I built out a guitar body model, but when doing the belly cut, the shape isn’t a smooth “flat” sweep across due to the way the body contours inward - the sphere of the cutout makes it look wavy.
Also notice in the model that I included the way it -should- look on a model i found - note that the shape is ‘flat’ and uniform across it’s sweep.
What is a strategy I could use to get mine even like that?
I saw a similar post on the forum but i see a similar issue in that file.
I attemped the extrusion (extrudecrv / direction), but unfortunately the result is similar - still that jagged appearance. Perhaps i am not following/understanding your method exactly? Is it possible you could upload your 3DM file for me to look at? How are you determining the extrude angle?
Something else i’m trying is to start with a curve that is similarly shaped to the contour of the body and run the Pipe command, then use that to split.
That approach give me a flatter look like i want, but because of the uniform pipe shape it is removing to much material where it exits the body. Perhaps some trial and error with radius and the curve shape would yield better…

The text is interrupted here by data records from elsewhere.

Machine-learning estimates, not calculations

According to estimated r²SCAN+rVV10, tetragonal PtS(112) covered by hexagonal AlB$_2$(0001) (remark: this method failed a lab check: work of separation) has a separation work of 2.57 J m-2.
According to estimated r²SCAN+rVV10, cubic PbS(100) covered by body-centered cubic V(100) (remark: this method failed a lab check: work of separation) has a separation work of 3.35 J m-2.
At the estimated r²SCAN+rVV10 level, α-Al(110) covered by FeB-type ZrGe(001) shows a separation work of 1.91 J m-2.
At the estimated r²SCAN+rVV10 level, rhombohedral MoS$_2$(0001) covered by hexagonal NbN(10-10) (remark: this method failed a lab check: work of separation) shows a separation work of 0.48 J m-2.
At the estimated r²SCAN+rVV10 level, cubic V$_3$Si(111) covered by hexagonal ZrB$_2$(0001) shows a separation work of 5.86 J m-2.
According to estimated r²SCAN+rVV10, I4/mmm Ba2SnO4(001) on I-4 Cu2ZnSnSe4(100) has a separation work of 0.32 J m-2.
At the estimated r²SCAN+rVV10 level, orthorhombic LaYO$_3$(001) covered by rhombohedral PdCoO$_2$(01-12) (remark: this method failed a lab check: work of separation) shows a separation work of 1.73 J m-2.
According to estimated r²SCAN+rVV10, I4/m Nb5Se4(100) on P63/mmc PtSn(10-10) has a separation work of 0.55 J m-2.
According to estimated r²SCAN+rVV10, Fm-3m SrO(100) on Pm-3m Sr3BiN(110) has a separation work of 0.58 J m-2.
According to estimated r²SCAN+rVV10, rhombohedral KYS$_2$(0001) covered by tetragonal BaS$_3$(100) has a separation work of 0.46 J m-2.
At the estimated r²SCAN+rVV10 level, H-phase Ti$_2$AlN(0001) covered by rhombohedral PtTe(0001) shows a separation work of 2.67 J m-2.
At the estimated r²SCAN+rVV10 level, hexagonal MoP(10-11) covered by cubic YH$_2$(110) shows a separation work of 2.32 J m-2.
According to estimated r²SCAN+rVV10, SnSe(100) [Pnma] covered by cubic SrO(100) has a separation work of 0.52 J m-2.
At the estimated r²SCAN+rVV10 level, hexagonal GaN(11-20) covered by cubic HfW$_2$(100) (remark: this method failed a lab check: work of separation) shows a separation work of 3.7 J m-2.
According to estimated r²SCAN+rVV10, a Re(0001) coating on PtCoO$_2$(01−12) (remark: this method has passed no lab check, and failed one on pairs that react) has an ideal work of separation (W$_{sep}$) of 3.13 J m-2.
At the estimated r²SCAN+rVV10 level, tetragonal ZnGeAs$_2$(101) covered by B3 BeTe(110) shows a separation work of 0.58 J m-2.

These calculated values have been blurred a little, so none is exact.

This section concerns Sb incorporated on As or P sites at the In0.5Ga0.5P/GaAs(001) heterojunction interface (1.56×10¹⁴/cm²), whose partitioning energy (bulk In0.5Ga0.5P minus bulk GaAs) in approximate DFT-r2SCAN is 0.08 eV.
Entry for substitutional Se on the N site at the Al0.25Ga0.75N/GaN(0001) interface (2.85×10¹⁴/cm²): approximate DFT-r2SCAN partitioning energy (bulk Al0.25Ga0.75N minus bulk GaN) = 0.19 eV.
Here the transfer energy from bulk Si to bulk Ge for the Ge/Si(110) heterojunction with Te on an interfacial Ge or Si site (1.59×10¹⁴/cm²) is given by approximate DFT-r2SCAN as about -0.19 eV.
Entry for the Ge/Si(110) heterojunction with B on an interfacial Ge or Si site (1.59×10¹⁴/cm²): approximate DFT-HSE06 transfer energy from bulk Si to bulk Ge = -0.55 eV.
Applied to B replacing Ge or Si at the interface between Si0.75Ge0.25 and the Si(001) substrate (1.69×10¹⁴/cm²) (remark: the alloy is an ordered stand-in), approximate DFT-r2SCAN gives the transfer energy from bulk Si to bulk Si0.75Ge0.25 as -0.1 eV.
When O_i at the GaP/Si(001) heterointerface (1.69×10¹⁴/cm²) is treated with approximate DFT-HSE06, the transfer energy from bulk Si to bulk GaP is about 1.37 eV.
We consider Ga replacing Ge or Si at the interface between Si0.75Ge0.25 and the Si(001) substrate (1.69×10¹⁴/cm²) (remark: the alloy is an ordered stand-in), for which the approximate DFT-r2SCAN transfer energy from bulk Si to bulk Si0.75Ge0.25 is -0.10 eV.
Density functional theory with approximate DFT-r2SCAN puts the transfer energy from bulk Si to bulk Ge for interstitial O at the Ge/Si(111) interface (1.95×10¹⁴/cm²) at about 1.38 eV.
Note on aluminum occupying germanium or silicon sites at the interface of silicon grown on (001)-oriented Si0.75Ge0.25 (1.66×10¹⁴/cm²) (remark: the alloy is an ordered stand-in): partition energy ΔE (in Si − in Si0.75Ge0.25) with approximate DFT-HSE06 is 0.22 eV.
The approximate DFT-r2SCAN number for the partition energy ΔE (in Ge − in Si0.25Ge0.75) of interstitial H at the Ge/Si0.25Ge0.75(001) interface (1.59×10¹⁴/cm²) (remark: the alloy is an ordered stand-in) is about 0.13 eV.
[approximate DFT-HSE06] The partitioning energy (bulk In0.25Ga0.75As minus bulk GaAs) for substitutional Se on the As site at the In0.25Ga0.75As/GaAs(001) interface (1.56×10¹⁴/cm²) is about -0.1 eV.
Within the approximate DFT-r2SCAN approximation, the partitioning energy (bulk In0.5Al0.5P minus bulk In0.5Ga0.5P) for Sn in place of Al, Ga or In at the interface of In0.5Al0.5P on In0.5Ga0.5P(001) (1.55×10¹⁴ per cm²) takes the value 0.0 eV.
System: Mg incorporated on Ga or In sites at the In0.25Ga0.75N/GaN(0001) heterojunction interface (2.85×10¹⁴/cm²); functional: approximate DFT-r2SCAN; partitioning energy (bulk In0.25Ga0.75N minus bulk GaN): about -0.2 eV.
The transfer energy from bulk Si to bulk Si0.75Ge0.25 obtained with approximate DFT-r2SCAN for Br_i at the Si0.75Ge0.25/Si(110) heterointerface (1.19×10¹⁴/cm²) (remark: another sort of site lies lower; the alloy is an ordered stand-in) is about -0.15 eV.
Turning to Cu as an interstitial at the interface of Al0.25Ga0.75As on GaAs(001) (1.56×10¹⁴ per cm²), the approximate DFT-HSE06 partitioning energy (bulk Al0.25Ga0.75As minus bulk GaAs) amounts to about -0.13 eV.
What does approximate DFT-r2SCAN give for the partitioning energy (bulk In0.5Al0.5As minus bulk In0.5Ga0.5As) of F_i at the In0.5Al0.5As/In0.5Ga0.5As(001) heterointerface (1.44×10¹⁴/cm²)? about -0.5 eV.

I guess I misinterpreted flat. The sample you posted showed a curved cross section while the reference has a linear (flat) cross section. What you want is a shape that keeps the width more or less the same, correct?
does this help?
I also recommend simplifying the outline curve, I did it quickly with 100 control points, but the shape can be described with a lot less points
Beautiful! So that looks like what i’m looking for.
Just so I understand - it looks like you joined the 2 curves, then extruded as a solid right? How did you determine the angle? I presume using the direction parameter and drawing in an angled line of some sort?
And just to clarify what my issue is/was, see the screenshots below and note the red reference line - by “flat” I mean the carve looked like it was rising left to right instead of being a uniform distance from the bottom-
If you enable History, and make a loft between the two curves, you can then see the intersection, and moving either of these two curves enables you to modify the angle.
Note that I also modified the shape of the curve to keep the width more equal.
Forgive the remedial questions (i’m very new to this), but I copied your curves, exploded them (Loft requires selecting 2 curves?), and this is the result (near the bottom - see each step i did):
what next? if i manipulate the curve(s) i get single twisted surface rather than the tubular shape you show…what did i miss? was there an extrusion step?
EDIT: did you perhaps copy the curves so that you have a duplicate “top” and “bottom” and LOFT between them?
It appears I answered my own question in the edit above - by duplicating the joined curves and lofting between them i was able to duplicate your work. I am truly grateful for your help! I have been struggling with this for quite a while now.
Bonus round: if we wanted that loft to follow a curved path instead of a straight path, would the appropriate method be to extrude the curve shapes/surface along a curve going downward? or perhaps a sweep of some kind?